Most of the literature on firm size shows that large enterprises are more conducive to the company’s economic performance and productivity [
6]. While, in fact, as a firm expands, the firm consciously fulfills its corporate and social responsibilities. Such firms have a richer understanding of the corporate environment and social responsibility, and thus use better resources to fulfill their corporate social responsibility. Similarly, without a regulatory framework of green supervision, most SMEs have no incentive to pay heed to sustainability in the supply chain. However, SMEs represent an important sector of many countries, both economically and socially. For instance, in China, SMEs provide more than 80% of employment in cities and towns, and have become the main channel of employment. Indeed, more than 20 million SMEs registered with China’s Business Administration Council in 2015, which realized an increase in contribution of profits and taxes. In the industrial sector, more than 365,000 SMEs account for 97.4% of the total number of enterprises; these SMEs contributed taxes of 2.5 trillion RMB, accounting for 49.2% of the total tax revenue; their profits of 4.1 trillion RMB accounted for 64.5% of the total industrial profit. The development of China’s SMEs also creates many jobs and supports the community.

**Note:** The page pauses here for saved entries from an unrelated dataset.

Simulation summary

Ni5Ge2 (P6_3cm) / r2SCAN / energy of formation -0.24 eV per atom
[WC] WC-type NbN (P6̄m2), strained +2.4% in shear between [11̄00] and [112̄0]: density of states within about 0.2 eV of the Fermi level = 0.119 states/eV per atom, energy relative to the unstrained cell = 3.612 meV/atom, shear stress = 4.518 GPa
[LDA] InB₂N₂P (Imm2): density of states within about 0.2 eV of the Fermi level = 0.084 states/eV per atom
[LAK] RhCo (R-3m), +3.6% biaxial strain in the (11-20) plane: density of states within about 0.2 eV of the Fermi level = 0.828 states/eV per atom, mean Fermi velocity = 4.668 10⁵ m/s, spin polarisation near the Fermi level = -56.66 %, largest spin moment on one atom = 2.214 μB
[r²SCAN] Zr₄CrC₂N₃ (I4/mmm), in the unit cell of Zr₄TiC₂N₃ (remark: doubtful: two programs disagree under PBEsol): density of states within about 0.2 eV of the Fermi level = 0.244 states/eV per atom, largest spin moment on one atom = 3.058 μB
Computed values

Compound, Space group, System, Method, Remark, Energy relative to the R-3m structure [meV/atom]
GeSb2Te4, "R3m, rhombohedral", -, optB88-vdW, doubtful: it includes the strain energy of another functional's geometry, -109.8
titanium sulfide (TiS), "P63mc, hexagonal", -, PBE, doubtful: it includes the strain energy of another functional's geometry, 347.4
gallium phosphide (GaP), -, -, PBE, -, -133.0
Mg3ZnO4, Cmmm, -, r²SCAN, -, -2.01
sodium cobalt oxide (NaCoO2), "Pmmn, orthorhombic", -, vdW-DF-cx, doubtful: it includes the strain energy of another functional's geometry, 157.9
In, C2/m, -, r²SCAN, doubtful: it includes the strain energy of another functional's geometry, 4.52
magnesium oxide (MgO), -, -, WC, doubtful: it includes the strain energy of another functional's geometry, -59.62
Pb2SSe, "P4/mmm, tetragonal", -, SevenNet-l3i5 (machine-learned potential), -, 6.58
zinc-blende SiGe, "F-43m, cubic", -, AM05, doubtful: it includes the strain energy of another functional's geometry, 4.74
4H-SiC, "P63mc, hexagonal", -, rev-vdW-DF2, -, -751.8
hafnium niobium oxide (HfNbO4), "Cmmm, orthorhombic", -, PBEsol, doubtful: it includes the strain energy of another functional's geometry, -39.91
4H-GeC, -, started as P63mc (form 1), LDA, -, -100.4
L12 Ni3Fe, -, -, MEAM (force field), -, -84.59
calcium germanide (CaGe2), "P-3m1, trigonal", -, PBE+D3(BJ), doubtful: it includes the strain energy of another functional's geometry, 10.19
titanium zirconium oxide (TiZrO4), "Cmmm, orthorhombic", -, rigid-ion Morse (force field), -, -347.4
2H-Ag, -, started as hcp, EAM (force field), -, 0.13
CdCl2, P-3m1, -, PBE+D3(BJ), -, 0.15
indium gallium nitride (InGaN2), "I-42d, tetragonal", -, r²SCAN+D3(BJ)-ATM+SOC, doubtful: it includes the strain energy of another functional's geometry, -337.1
tetragonal LaOF, -, -, r²SCAN, doubtful: it includes the strain energy of another functional's geometry, 2.27
LiGaO2, P4/mmm, -, PBEsol, -, 175.4
sodium bismuth sulfide (NaBiS2), "P4/mmm, tetragonal", -, vdW-DF-cx, -, 103.1
bcc Sb, -, -, r²SCAN+D4, doubtful, 292.4
In2PAs, "R3m, rhombohedral", -, r²SCAN, doubtful: it includes the strain energy of another functional's geometry, -254.5
hafnium zirconium oxide (HfZrO4), "P21/c, monoclinic", -, PBE, -, -44.79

DFT results

DFT-LDA run on NbVAu (Cmmm, no. 65) (remark: doubtful: it includes the strain energy of another functional's geometry) finished: energy of mixing from Nb2Au and V2Au in the Fmmm structure = 22.07 meV/atom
First-principles data

monoclinic C2N5Ti7 (No. 12) (at 8 GPa) was studied in DFT (PBEsol), where its volume equals 9.2 Å³/atom.
tetragonal Ir3MoTi4 (No. 139) was studied in vdW-DF-cx, where its lowest optical phonon at the zone centre (negative if imaginary) equals 102.1 cm⁻¹.
Within LDA (VWN), tetragonal Ca2H4Pd (No. 139) is found to have a calculated band gap of 0.40 eV.
Within PBEsol+DMFT, cubic K3MoSe4 (No. 217) is found to have a calculated band gap of 0.00 eV.
Within DFT (PBEsol), tetragonal Al4As4GaSb (No. 119) is found to have a lowest optical phonon at the zone centre (negative if imaginary) of 55.89 cm⁻¹.
trigonal SSe3TaW (No. 164) (at 8 GPa) was studied in r²SCAN+D3(BJ)-ATM+SOC, where its volume equals 18.5 Å³/atom.
Within Stillinger-Weber (force field), monoclinic Hg4SSeTe2 (No. 5) is found to have an energy relative to the I-42m order of -5.285 meV/atom.
Y6Ag4AlGa (C2/m) (+0.8% biaxial strain in the (010) plane) was studied in PET-MAD-S 1.6 (machine-learned potential), where its volume equals 24.0 Å³/atom.
tetragonal AlIrO4 (No. 113) was studied in DFT (r2SCAN), where its volume equals 9.8 Å³/atom.
tetragonal Cu3Fe6Ni2Pd (No. 123) (-1.5% biaxial strain in the (001) plane) was studied in HISS, where its calculated band gap equals 0.00 eV.
orthorhombic BrI2Na3 (No. 44) was studied in PET-OMAD-S (machine-learned potential) (remark: without LO-TO splitting), where its highest zone-center phonon frequency equals 168 cm-1.
Within SG4, rhombohedral AlNi2PtSc4 (No. 166) (-1% biaxial strain in the (0001) plane) is found to have a volume of 16.7 Å³/atom.
tetragonal Al3Cu3Se8Si (No. 81) was studied in DFT (PBEsol), where its formation energy equals -0.56 eV/atom.
monoclinic Pt3S8Sn (No. 12) (+2.4% biaxial strain in the (100) plane) was studied in r²SCAN+rVV10, where its longest distance from Pt to its first shell of neighbours equals 2.421 Å and its strain normal to the (100) plane equals -4.223 %.
Within DFT (r2SCAN), TiRuO3 (R-3m) is found to have a density of states within about 0.2 eV of the Fermi level of 0.583 states/eV per atom and a largest spin moment on one atom of 0.000 μB.
Within r²SCAN+SOC, orthorhombic AsAu3BaGe4Sr (No. 25) is found to have a formation energy of -0.49 eV/atom.
Within hybrid DFT (HSE06), cubic NbNi5 (No. 216) (at 6 GPa) is found to have a calculated band gap of 0.00 eV.
monoclinic C2Mo3N2Ti5 (No. 5) was studied in PET-MAD-S 1.6 (machine-learned potential), where its volume equals 12.6 Å³/atom.
Within B3LYP, tetragonal MgPb4SeTe4 (No. 139) (on the lattice of Pb4CdSeTe4) is found to have a calculated band gap of 1.87 eV.
Within PET-OMat-S (machine-learned potential), triclinic Al4As2Bi (No. 1) is found to have a volume of 23.5 Å³/atom.
tetragonal AuCu2GaSe4 (No. 121) (+2% biaxial strain in the (100) plane, other dimensions held) was studied in PET-OMat-S (machine-learned potential), where its energy relative to the unstrained cell equals 7.240 meV/atom and its mean in-plane stress, positive in tension equals 2.419 GPa.
Within hybrid DFT (HSE06), trigonal Mg2S2SnTe (No. 156) (remark: doubtful: it includes the strain energy of another functional's geometry) is found to have a formation energy of -0.93 eV/atom.
rhombohedral Br2CsF4Rb (No. 166) was studied in DFT (PBEsol), where its volume equals 22.0 Å³/atom.
orthorhombic RhTaTi2 (No. 40) was studied in DFT-LDA (remark: doubtful: it includes the strain energy of another functional's geometry), where its formation energy equals -0.41 eV/atom.
trigonal F6Mg2Pb (No. 162) was studied in PET-MAD-S 1.6 (machine-learned potential), where its elastic constant C44 equals 49.16 GPa, its Poisson's ratio (Hill average) equals 0.281, its longitudinal speed of sound in a polycrystal equals 5.082 km/s, its transverse speed of sound in a polycrystal equals 2.802 km/s and its elastic Debye temperature equals 385.7 K.
tetragonal ReTa4 (No. 87) (at 10 GPa) was studied in DFT (r2SCAN), where its density of states within about 0.2 eV of the Fermi level equals 0.733 states/eV per atom.
orthorhombic Co2FeTi2 (No. 71) (-1% uniaxial strain along [001]) was studied in EAM (force field), where its energy relative to the unstrained cell equals 0.627 meV/atom and its uniaxial stress, positive in tension equals -1.407 GPa.
Within PET-MAD-S 1.6 (machine-learned potential), La4In3 (R-3) is found to have a formation energy of -0.55 eV/atom.
Within hybrid DFT (HSE06), ZnTe (zinc telluride) (+3.38% shear strain between [110] and [001]) is found to have a mean distance to the nearest neighbour of 2.646 Å, a shortest distance from Te to its first shell of neighbours of 2.646 Å and a longest distance from Te to its first shell of neighbours of 2.677 Å.
tetragonal Fe2InTi (No. 123) (spins up-down-up-down) was studied in WC, where its net magnetic moment equals 0.00 μB/atom.
tetragonal MnPtZn2 (No. 139) (at 3 GPa) was studied in OFR2, where its density of states within about 0.2 eV of the Fermi level equals 0.254 states/eV per atom, its mean Fermi velocity equals 7.751 10⁵ m/s, its spin polarisation near the Fermi level equals -9.09 % and its largest spin moment on one atom equals 3.596 μB.
Within WC, monoclinic CdMgO4Zn2 (No. 6) is found to have a mean electron effective mass of 0.17 m_e.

As the largest developing country, China’s sustainable development strategy and countermeasures are of great significance to the choice of sustainable development path in developing countries. The Chinese government has announced that the CO2 emission per unit of GDP will declines by 10–20%, compared with 2005 in the Doha Amendment. Moreover, the Paris Agreement also provides external institutional framework for sustainable development in China, which adds external pressures and impetus, and brings new opportunities for the transformation of economic structure and green development in China.
Previous studies on SSCM mainly focused on enterprise economic and environmental performance and very rarely embraced social dimension [
7,
8]. Further, empirical studies on SSCM on developing economy enterprises and SMEs are scant. Enterprises need a framework to help them to identify and implement their sustainability development schemes [
9]. The purpose of this paper is to verify the moderating role of firm size on sustainable supply chain management (SSCM) practices and performance, and, furthermore, to reveal the different impacts of SSCM practices on the performance of different firm size categories in China.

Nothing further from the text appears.